Now, make your application detect when its normal workload is completed – this exact method will be very specific to your application. Add in a hook there to invoke this script as the root user, passing it the device on which the beneficiary volume will be attached. For example, the following command will cause the instance to repurpose itself to a volume attached on /dev/sdp:
sudo /root/repurpose-instance.sh /dev/sdp
Once all this is set up, use the usual EC2 AMI creation methods to create your normal workload image (either as an instance-store AMI or as an EBS-backed AMI).
Actually repurposing the instance
Now that everything is prepared, this is the easy part. Your normal workload image can be launched. When it is finished, the repurposing script will be invoked and the instance will be rebooted into the beneficiary volume. The repurposed instance will self-destruct before the billing hour is complete.

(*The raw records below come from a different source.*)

Relaxed structures from a DFT study of interstitial Co inside the layer in free-standing monolayer 1T-SnS2

They can include metastable forms and reference structures, such as a clean host or a free molecule. Learned potentials proposed many of the starting structures, and made any amorphous part.

A slab (CoS72Sn36, net moment 1 μB), relaxed in HSE06:
109
Lattice="21.9573 0 0 -10.9787 19.0156 0 0 0 19" pbc="T T F"
S 5.539 1.079 7.948
S 20.079 1.081 7.943
S 1.836 1.203 7.909
S -0.046 4.296 7.906
S 3.714 4.297 7.906
S -1.852 7.422 7.921
S 1.834 7.447 7.881
S 5.518 7.422 7.921
S -3.667 10.566 7.933
S -0.007 10.591 7.905
S 3.673 10.59 7.906
S 7.333 10.566 7.934
S -1.831 13.741 7.935
S 5.497 13.741 7.936
S 1.833 13.753 7.923
S -7.315 16.804 7.94
S 10.983 16.801 7.941
S 9.16 1.058 7.976
S 12.811 1.062 7.972
S 16.462 1.057 7.976
S 7.306 4.206 7.987
S 10.977 4.217 7.978
S 14.646 4.217 7.977
S 18.316 4.208 7.985
S 9.154 7.382 7.959
S 12.811 7.383 7.968
S 16.469 7.382 7.959
S 10.986 10.554 7.964
S 14.637 10.555 7.964
S -5.479 13.712 7.956
S 9.145 13.712 7.958
S 12.811 13.745 8.013
S -3.653 16.895 7.965
S 0.004 16.915 7.952
S 3.661 16.915 7.953
S 7.318 16.894 7.965
Sn 10.819 18.889 9.241
Sn 1.836 3.348 9.304
Sn -0.007 6.405 9.349
Sn 1.833 9.537 9.34
Sn -7.155 18.883 9.253
Sn 10.991 0.001 9.422
Sn 14.632 0.001 9.422
Sn 9.141 3.172 9.436
Sn 12.811 3.17 9.429
Sn 16.481 3.172 9.435
Sn -3.65 6.338 9.409
Sn 7.316 6.337 9.409
Sn 10.98 6.331 9.421
Sn 14.643 6.331 9.42
Sn 3.673 6.405 9.351
Sn -5.482 9.495 9.404
Sn -1.832 9.527 9.371
Sn 5.498 9.527 9.371
Sn 9.148 9.495 9.404
Sn 12.812 9.493 9.42
Sn -3.65 12.664 9.395
Sn 0.005 12.686 9.368
Sn 3.661 12.686 9.368
Sn 7.316 12.663 9.397
Sn 10.975 12.65 9.431
Sn 14.648 12.65 9.43
Sn -5.459 15.793 9.426
Sn -1.816 15.84 9.398
Sn 1.833 15.849 9.391
Sn 5.481 15.84 9.398
Sn 9.124 15.793 9.428
Sn -3.615 19.005 9.432
Sn 7.28 19.004 9.432
Sn -1.788 3.179 9.454
Sn 5.452 3.177 9.456
Sn 12.81 15.817 9.526
Co 1.831 0.768 10.336
S -1.808 5.32 10.85
S 1.833 5.416 10.79
S -3.644 8.455 10.844
S 0.002 8.499 10.809
S 3.664 8.499 10.81
S 7.31 8.455 10.844
S -1.818 11.626 10.832
S 1.833 11.631 10.813
S 5.483 11.626 10.833
S 0.01 14.784 10.84
S 3.655 14.784 10.84
S 9.115 17.936 10.848
S 7.307 2.104 10.879
S 10.979 2.109 10.877
S 14.644 2.11 10.877
S 18.317 2.104 10.877
S 0.109 2.331 10.938
S 3.553 2.329 10.941
S 5.474 5.319 10.851
S 9.146 5.285 10.873
S 12.812 5.279 10.874
S 16.477 5.285 10.872
S 10.976 8.442 10.864
S 14.648 8.441 10.864
S -5.466 11.592 10.858
S 9.132 11.592 10.859
S 12.812 11.591 10.876
S -7.263 14.722 10.893
S 10.93 14.723 10.895
S -3.63 14.769 10.863
S 7.295 14.769 10.864
S -5.448 17.937 10.851
S -1.804 17.944 10.873
S 5.47 17.944 10.873
S 1.833 17.951 10.865
S -9.126 17.695 11.119

A slab (CoS72Sn36, net moment 3 μB), relaxed in HSE06:
109
Lattice="21.9573 0 0 -10.9787 19.0156 0 0 0 19" pbc="T T F"
Co 9.149 15.846 7.8
S 9.149 13.553 8.031
S 7.163 16.993 8.031
S 11.135 16.993 8.031
S 20.128 1.047 8.132
S 1.842 1.075 8.117
S 5.498 1.061 8.11
S 9.149 1.057 8.114
S 12.8 1.061 8.11
S 16.457 1.075 8.116
S -0.005 4.229 8.111
S 3.665 4.231 8.111
S 7.32 4.225 8.114
S 10.978 4.225 8.114
S 14.633 4.231 8.111
S 18.303 4.23 8.111
S -1.83 7.396 8.108
S 1.83 7.395 8.108
S 5.488 7.388 8.111
S 9.149 7.385 8.11
S 12.811 7.388 8.111
S 16.468 7.395 8.108
S 7.309 10.545 8.116
S 10.989 10.545 8.116
S -3.658 10.564 8.108
S -0.001 10.564 8.108
S 3.654 10.567 8.111
S 14.644 10.567 8.111
S -5.488 13.727 8.111
S -1.83 13.734 8.108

You can force this repurposing to happen by explicitly invoking the command at an SSH prompt on the instance:
sudo /root/repurpose-instance.sh /dev/sdp
Notice that you will be immediately kicked out of your SSH session – either the instance will reboot or the instance will terminate itself because there isn’t enough time left in the current billable hour. If it’s just a reboot (which happens when there is significant time left in the current billing hour) then be aware: the SSH host key will most likely be different on the repurposed instance than it was originally, and you may need to clean up your local ~/.ssh/known_hosts
file, removing the entry for the instance, before you can SSH in again.